The Cambodian Labor Confederation (CLC), a grouping of workers unions, has reported widespread violence and other abuses against workers last year.
In a statement, the CLC said restrictions on the activities of unions, coupled with arrests of activists, intimidation, and violence against workers were a cause for concern.
“The law on trade unions and the latest political developments had narrowed down the freedom of workers and unions,” it said.
The CLC report added that the authorities and companies had filed 43 complaints against its members last year, affecting more than 600 people. Violence was reported against more than 1,000 workers, it said.
However, the group reported a general improvement in the living conditions of workers thanks to a rising minimum wage, which was agreed to following years of bitter protest that resulted in several deaths at the hands of the security forces, as well as other advances in health care and rights.
“While there were some improvements, we also saw challenges, such as the freedom to hold rallies, stage strikes, and demonstrations,” it added.

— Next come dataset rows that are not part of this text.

Simulation summary

## surface reaction MoO(OH)Cl2_ads → MoOCl2_ads + OH_ads on Mo3Si(110), Si termination
harmonic transition-state theory on rev-vdW-DF2 results
remark: this method missed its lab check on barriers
log10 k_fwd (s⁻¹) at 200 °C: 8.8
log10 k_fwd (s⁻¹) at 300 °C: 9.6
log10 k_fwd (s⁻¹) at 400 °C: 10.1
log10 kb (s⁻¹ per site, unit coverages) at 300 °C: 8.4

## a shorted capacitor of polar (Pca21) Hf0.5Zr0.5O2 (001) between W(110) electrodes, 8 cation planes thick, ordered alloy, bcc W strained to fit the film, abrupt single-domain model, polarization counted from cubic fluorite, with 1/2 F added for each outermost cation at its top interface, polarized away from the top interface
r²SCAN+rVV10 results
remark: the same calculation in HSE06 missed its lab check
Φn (P pointing away from the interface): 1.47 eV
electron barrier Φe at the interface with positive bound polarization charge: 1.90 eV
depth of the valence-band maximum below the electrode Fermi level (P away from the interface): 3.15 eV
φBp at the interface where P points from the film into the electrode: 2.72 eV

## alpha-Al2O3 [R-3c], interstitial Ru, net spin 1 μB at charge +3 and 0 μB at charge +2, in a metastable form at charge +3
DD-r²SCAN results
remark: such values missed their lab check
classical (Franck-Condon) emission energy for radiative electron capture at charge +3: 6.21 eV
optical ionization energy (vertical) for electron detrapping from charge +2: 8.54 eV
vertical transition energy for radiative hole capture, initial charge state +2: 1.61 eV
vertical photoionization energy for hole emission from charge state +3: 3.94 eV

## amorphous HfO2 with 6.7 OH per nm², SnCl4 adsorbed, 1.19 nm² cell
HSE06-D3(BJ)//r²SCAN+rVV10 results
remark: not checked against measurements; one patch of a glass that a learned potential made
adsorption energy of the intact molecule, negative when bound: -2.29 eV

## amorphous InGaZnO4 with a low mass density of 4.75 g cm⁻³, Ga atom (bonded to 4 O; 3.30 Å from the defect) at an O vacancy (charge 0; the missing O was bonded to 3 In; nearest metals In at 1.9 Å, In at 2.1 Å, In at 2.4 Å, Ga at 3.3 Å and Ga at 3.6 Å)
LAK on r²SCAN geometries results
remark: such values missed their lab check; a learned potential made the glass; the sign means little, as η is near 1
⁷¹Ga quadrupolar coupling constant C_Q: 10.2 MHz

## gas-phase ion-pair formation e⁻ + Mo(tBu)Cl5 → MoCl5⁻ + tBu⁺ + e⁻
PBE0-D3(BJ)//ωB97X-D3(BJ) results
remark: not checked against measurements; the neutral has a lower form
thermochemical threshold at 0 K: 2.73 eV

## β-Si3N4(0001) surface terminated with 6.0 NH2 and 6.0 NH per nm², band of the bend of NH bonded to two Si (mixed with the torsion of NH2 bonded to Si; the 4th highest in wavenumber of 4 such; one mode per cell) at the reacting site before the step N-HfCl3* + NH3 → N-HfCl2(NH2)* + HCl (earlier: HfCl4 binds at N-H and loses Cl as HCl), cell area 1.5 nm²
r²SCAN+rVV10 results
remark: such values missed their lab check in r2SCAN+rVV10
harm. freq.: 692 1/cm
harmonic frequency with H replaced by D: 492 1/cm

## an extra Sb atom in organosilicate glass (SiCOH) with two methyl groups to three Si, charge 0, mean over cells
DFT-r2SCAN results
remark: not checked against measurements; the glass is a bond-switching model
migration barrier over 10 Å from the lowest-energy site: 2.07 eV

## Pt7Cu [#225], orientation-averaged, single crystal, diffuse surface scattering (p = 0)
r²SCAN + a Boltzmann size-effect model results
remark: not checked against measurements; its bulk resistivity comes from a calculation that missed its lab check
295 K resistivity of a square nanowire, 5 nm × 5 nm cross-section: 20.6 μΩ·cm
295 K resistivity of a square nanowire, 10 nm × 10 nm cross-section: 15.2 μΩ·cm
295 K resistivity of a square nanowire, 20 nm × 20 nm cross-section: 12.4 μΩ·cm
295 K resistivity of a square nanowire, 50 nm × 50 nm cross-section: 10.8 μΩ·cm

## a-SiO2 (4.1 OH/nm²), RuO4 adsorbed on a full inhibitor layer of 2,2,6,6-tetramethyl-3,5-heptanedione (enol) (bound by Hthd + OH* → C11H19O2* + H2O; 1.4 per nm²), 1.45 nm² supercell
transition-state theory on HSE06-D3(BJ)//r²SCAN+rVV10 results
remark: not checked against measurements; one patch of a glass that a learned potential made; the reference layer relaxed to a lower form; the slab has a lower form; with estimated vibrations
Arrhenius parameter Ea of molecular desorption at 250 °C: 0.36 eV
log10 k_des (k_des in s⁻¹) for desorption of the intact molecule at 150 °C: 11.0
log10 k_des (k_des in s⁻¹) for desorption of the intact molecule at 250 °C: 11.9
log10 k_des (k_des in s⁻¹) for desorption of the intact molecule at 350 °C: 12.4

## MoO3(010) (α phase, bare surface), ligand transfer O* + BF3 → O-BF2* + F*, which hands F to a top Mo atom (originally bonded to 6 O), 1.29 nm² surface cell
rev-vdW-DF2//r²SCAN+rVV10 results
remark: not checked against measurements; a structure isn't fully relaxed; no saddle was found; the slab may be too thin
energy barrier from the adsorbed state: 0.79 eV
overall activation energy, taken as the largest climb from any state to a later one: 0.79 eV

## titanium monocarbide [#225], Si diffusion via vacancies, on the Ti sublattice, in a pair with one Ti vacancy
optB86b-vdW on r²SCAN geometries results
remark: not checked against measurements; an upper bound; a lower path may be missing; activation energies built on it missed their lab check
3D migration barrier: 4.69 eV
peak energy of the highest impurity–vacancy exchange step, measured from the most strongly bound impurity–vacancy pair: 3.50 eV

## elementary step CHCHCHCCCO* + * → CHCHCHCC* + CO* on Ru(10-11)
RPBE//rev-vdW-DF2 results
remark: not checked against measurements
reaction energy E_rxn, non-interacting separate adsorbates: -1.04 eV

## one Cr atom on free-standing single-layer h-BN with one missing B atom, under 2% biaxial tensile strain
rev-vdW-DF2 on r²SCAN+rVV10 geometries results
remark: the same calculation in r2SCAN+rVV10 missed its lab check
binding energy at the global-minimum site with respect to the free atom, positive if bound: 9.46 eV
transition-state energy for penetration relative to the free atom: -8.36 eV

## one added water molecule (whole or as two hydroxyls) in amorphous In-Ga oxide (In:Ga = 1:1), at a site beside a void where it rests at charge 0 as two hydroxyls, with O bonded to Ga at 1.87 Å, In at 2.08 Å, and O bonded to Ga at 2.03 Å, In at 2.17 Å, Fermi level at the conduction band minimum, against water vapour
DFT-HSE06 results
remark: a learned potential made the glass; not checked against measurements, and a related check on crystals missed; without dispersion; one site in one model
formation energy in charge state 0: -0.57 eV

## amorphous multicomponent oxide with In, Ga and Zn cations in a mole ratio of 5:1:3, O atom (bonded to 3 In and 1 Zn; to 3 In without the defect; 3.92 Å from the defect) at an O vacancy (charge 0; the missing O was bonded to 2 In, 1 Ga and 1 Zn; nearest metals Ga at 1.8 Å, In at 2.1 Å, In at 2.1 Å, Zn at 2.5 Å and Ga at 3.5 Å)
DFT-r2SCAN results
remark: not checked against measurements; a learned potential made the glass; with the core hole its sign may differ
initial-state O 1s core-level binding energy shift relative to the O average in the defect-free film: -0.55 eV
initial-state O 1s core-level binding energy shift relative to the same atom in the defect-free structure: 0.25 eV

## ruthenium aluminide [#221], random distribution of aluminum vacancies, mean over directions with stationary atoms, defect-to-lattice-site ratio 6.1:100, or 12% of the aluminum positions
r²SCAN + Kubo-Greenwood on PBEsol geometries results
remark: not checked against measurements; run without spin, though such a defect may be magnetic
residual electrical resistivity: 41.5 μΩ·cm
ratio of residual resistivity ρ0 to defect content: 6.8 μΩ cm per % of sites

## TiN(111) with a complete O monolayer at the would-be N positions and 1/3 ML of H bound to O, N atom (in H5N2, which has no bond to the surface; bonded to 3 H and N; donating 2 H bonds to O) of reacted N2H4 (turned into H5N2 (with H from the slab, with no bond to the surface)), areal coverage of 1.08 per square nanometer
RPBE ΔSCF on r²SCAN+rVV10 geometries results
remark: not checked against measurements; an idealized termination; other products may be lower; a charge-transfer final state, so the main line may lie higher
N 1s binding energy shift with respect to N bound to 2 H and another N in gaseous N2H4 (adsorbate-free surface's work function added): 0.26 eV

## B atom adsorbed on the Al/Ni-terminated (110) surface of NiAl
optB88-vdW//rev-vdW-DF2 results
remark: the same calculation in rev-vdW-DF2 missed its lab check
formation energy relative to BH3(g) and H2(g): -0.26 eV

## a Si dangling bond (backed by two Si and one O) near the interface of HfO2/SiO2 on Si(001) (model 2), 0.5 Å into the Si from interface 1, the upper (001) face of Si against SiO2, total charge +1, reaction: Si-H + H on an anion → bare Si + H2
HISS results
remark: one path at one site in one model; the same calculation in HSE06 missed its lab check
reverse reaction barrier: 0.79 eV

## the reaction AlH(N(CH3)3)* → AlH* + N(CH3)3* on Al/Co-terminated CoAl(110)
rev-vdW-DF2 results
remark: this method missed its lab check; further bonds break past the saddle
activation barrier relative to the adsorbed reactant: 1.22 eV

## non-crystalline SiBCN with 8 atom % H (represented by Si28B24N54C8H10), one He atom, at the bottleneck of one simulation cell, in a ring of 8 Si, 3 B and 11 N atoms, centered 1.95 Å from the nearest atom of the unperturbed glass, shortest contact He–H 1.99 Å
rev-vdW-DF2 on r²SCAN+rVV10 geometries results
remark: not checked against measurements; the glass is a bond-switching model
Ea for permeation (highest transition state on the easiest route through the glass vs. the free gas): 0.29 eV
migration energy Em (deepest site to the peak of the lowest-barrier path across the glass): 0.35 eV

## elementary step *NH → *H + *N on W(110)
rev-vdW-DF2 results
N-H separation at the saddle point for the dissociating bond: 1.36 Å
imaginary frequency of the transition state (magnitude, rigid slab): 1436 1/cm
net Bader charge of the adsorbate at the transition state: -1.21 e
E_ZPE(TS) − E_ZPE(IS): -0.18 eV

## Si–O bond cleavage in Si(OH)2F-OSiH3 (a cluster model of SiO2) by HF in aqueous solution, 3 additional explicit H₂O, etchant at 1 mol L⁻¹, associative reaction path
DLPNO-CCSD(T)/CBS//B3LYP-D4 plus ωB97M-V/SMD solvation results
remark: this method missed its lab check
G(reactant complex) − G(separated reactants) at 25 °C: 21.4 kJ/mol
Gibbs activation energy ΔG‡ of TS1 measured from the separate reactants (2 H transfers with formation of the Si-F bond, 25 °C): 52.0 kJ/mol
Gibbs free energy of the first intermediate (adduct) relative to the separated reactants at 25 °C: 34.1 kJ/mol
ΔG of the second intermediate vs. separated reactants (adduct, 25 °C): 38.9 kJ/mol
relative Gibbs energy of TS3 (Si-O scission, 25 °C, separated reactants = 0): 42.5 kJ/mol
ΔG(separated reactants → product complex) at 25 °C: 14.2 kJ/mol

The CLC statement came ahead of an expected International Labor Organization (ILO) report on the situation for Cambodian workers.

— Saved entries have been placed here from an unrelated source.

{"compound": "cubic LiTiNiIn", "space_group": "No. 216", "method": "r2SCAN meta-GGA", "ρ [g/cm³]": 6.62, "formation energy ΔEcp relative to the most competing phases [meV per atom]": 53, "atomization energy per atom [eV atom⁻¹]": 3.69}
{"compound": "tetragonal Mg2Rh4PdB2As", "space_group": "No. 127", "method": "PBEsol, quasi-harmonic to first order", "average linear thermal expansion coefficient at 300 K (PBEsol) [10⁻⁶/K]": 10.8, "DFT-PBEsol average linear TEC in the range 300–1000 K [10⁻⁶/K]": 11.8, "average Grüneisen parameter at 300 K (PBEsol)": 2.04, "(∂P/∂T)_V at 300 K from PBEsol [MPa/K]": 5.88}
{"compound": "cubic RbPt2", "space_group": "No. 227", "method": "r2SCAN meta-GGA", "hyperbolic bandwidth [eV]": 0.00, "chroma": 4, "CIELAB lightness": 83, "CIE a*": -3, "yellowness (b*)": 2, "lowest plasma energy Ep over electric-field directions [eV]": 4.80}
{"compound": "monoclinic NaPa3O8", "space_group": "No. 12", "method": "r2SCAN+rVV10", "formation energy per atom [eV atom⁻¹]": -3.75}
{"compound": "Li2HfN2", "space_group": "P-3m1", "method": "DFT (PBEsol)", "average electron effective mass [m₀]": 0.68}
{"compound": "SnGeSi2H2", "space_group": "P3m1", "method": "r2SCAN+rVV10", "net magnetization [μ_B/atom]": 0.00}
{"compound": "monoclinic Ta2H", "space_group": "No. 8", "method": "r2SCAN with spin-orbit coupling", "Fermi-surface-averaged spin splitting in r²SCAN [meV]": 35}
{"compound": "monoclinic TbSc4S5", "space_group": "No. 12", "method": "r2SCAN meta-GGA", "remark": "4f moments left out", "net magnetization [μ_B/atom]": 0.00}
{"compound": "Ca3Cu2Al7", "space_group": "R-3m", "method": "r2SCAN meta-GGA", "net magnetization [μ_B/atom]": 0.00}
{"compound": "RbTh2Se6", "space_group": "Immm", "method": "r2SCAN+rVV10", "ħω_p (minimum over directions) [eV]": 0.05, "highest Drude plasma frequency along any direction [eV]": 6.91, "rms Fermi velocity [10⁵ m/s]": 15.39, "resistivity–mean free path product [10⁻¹⁶ Ω m²]": 47.3, "product of bulk resistivity and mean free path along the most favourable axis [10⁻¹⁶ Ω m²]": 15.8, "spin polarization of the current (negative for minority spin) [%]": 0.0}
{"compound": "hexagonal La2Ge2I", "space_group": "No. 194", "method": "r2SCAN+rVV10", "highest Drude plasma frequency along any direction [eV]": 3.72, "intermediate-to-minimum plasma frequency ratio": 2.0}
{"compound": "monoclinic Sn2O3", "space_group": "No. 14", "method": "r2SCAN with independent particles and HSE06's gap, at 589 nm", "double refraction at 589 nm (if that is longer than the direct-gap wavelength)": 0.092, "refractive index n at 589 nm (below the direct band gap)": 2.33}
{"compound": "cubic LuAlF6", "space_group": "No. 225", "method": "r2SCAN meta-GGA", "formation energy per atom [eV atom⁻¹]": -4.10}
{"compound": "cubic OsO2", "space_group": "No. 205", "method": "linear response in PBEsol", "electron-phonon interaction constant λ": 0.31}
{"compound": "orthorhombic Lu2NiSn6", "space_group": "No. 65", "method": "r2SCAN meta-GGA", "average C_abs/V of a small sphere in water (λ = 700–1350 nm) [μm² per μm³]": 4.0, "average C_abs/V of a small sphere in water (λ = 400–700 nm) [μm² per μm³]": 12.9}
{"compound": "orthorhombic BaY2O4", "space_group": "No. 62", "method": "r2SCAN meta-GGA", "clamped-ion dielectric permittivity ε(∞)": 4.01, "lowest Γ-point optical vibrational wavenumber [1/cm]": 56, "highest Γ-point phonon frequency including LO–TO splitting [1/cm]": 583, "average frequency ω_avg of the polar lattice vibrations [1/cm]": 206}
{"compound": "orthorhombic Bi2O2S", "space_group": "No. 58", "method": "r2SCAN, of the electrons alone, at long wavelengths", "birefringence": 0.291, "refractive index": 3.086}
{"compound": "Lu2IrPd", "space_group": "Fm-3m", "method": "DFT (PBEsol)", "ρ [g/cm³]": 14.38, "density of states at the Fermi energy [per eV per atom]": 0.42}
{"compound": "orthorhombic Nb3SnH", "space_group": "No. 40", "method": "DFT (PBEsol)", "αK_T (PBEsol, 300 K) [MPa/K]": 3.61, "magnitude of the average linear CTE at 300 K from PBEsol [10⁻⁶/K]": 6.9}
{"compound": "rhombohedral LaMgNi3Cu", "space_group": "No. 160", "method": "DFT (PBEsol)", "intrinsic resistivity at 300 K [micro-ohm cm]": 27.0}
{"compound": "monoclinic Th2Mo2C3", "space_group": "No. 12", "method": "r2SCAN meta-GGA", "formation energy per atom [eV atom⁻¹]": -0.39}
{"compound": "orthorhombic TaNbB4", "space_group": "No. 47", "method": "r2SCAN, from the Fermi surface", "average plasma frequency [eV]": 8.39}
{"compound": "tetragonal Os2PtBe", "space_group": "No. 99", "method": "r2SCAN meta-GGA", "formation energy per atom [eV atom⁻¹]": -0.18}
{"compound": "tetragonal Ba2Pt", "space_group": "No. 136", "method": "rev-vdW-DF2", "formation energy per atom [eV atom⁻¹]": -0.67}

The ILO report called on the government to amend the trade union law to guarantee the rights of minors, remove the requirement to be able to read and write Khmer from the eligibility criteria for union leadership, and also allow workers with prior criminal records to become union leaders.
Ath Thorn, president of the CLC, said solving labor disputes should be a high priority for the government.
“Freedom issues have to be addressed first. If our workers have freedom, our unions have freedom, it would mean that they can negotiate to solve problems,” he said.
Ken Loo, secretary general of the Garment Manufacturers Association in Cambodia, and Heng Sour, labor ministry spokesman, could not be reached for comment.
Chin Malin, a justice ministry spokesman, said the courts had followed due process in all cases against unions and workers. He added that the restrictions on unions and workers did not impinge upon their rights, but prevented “incitement, political manipulation, gangsters, who caused anarchic activities.”
In early 2014, at least five unarmed Cambodians were killed by the security forces during violent protests for higher wages. No officials have faced charges over the killings.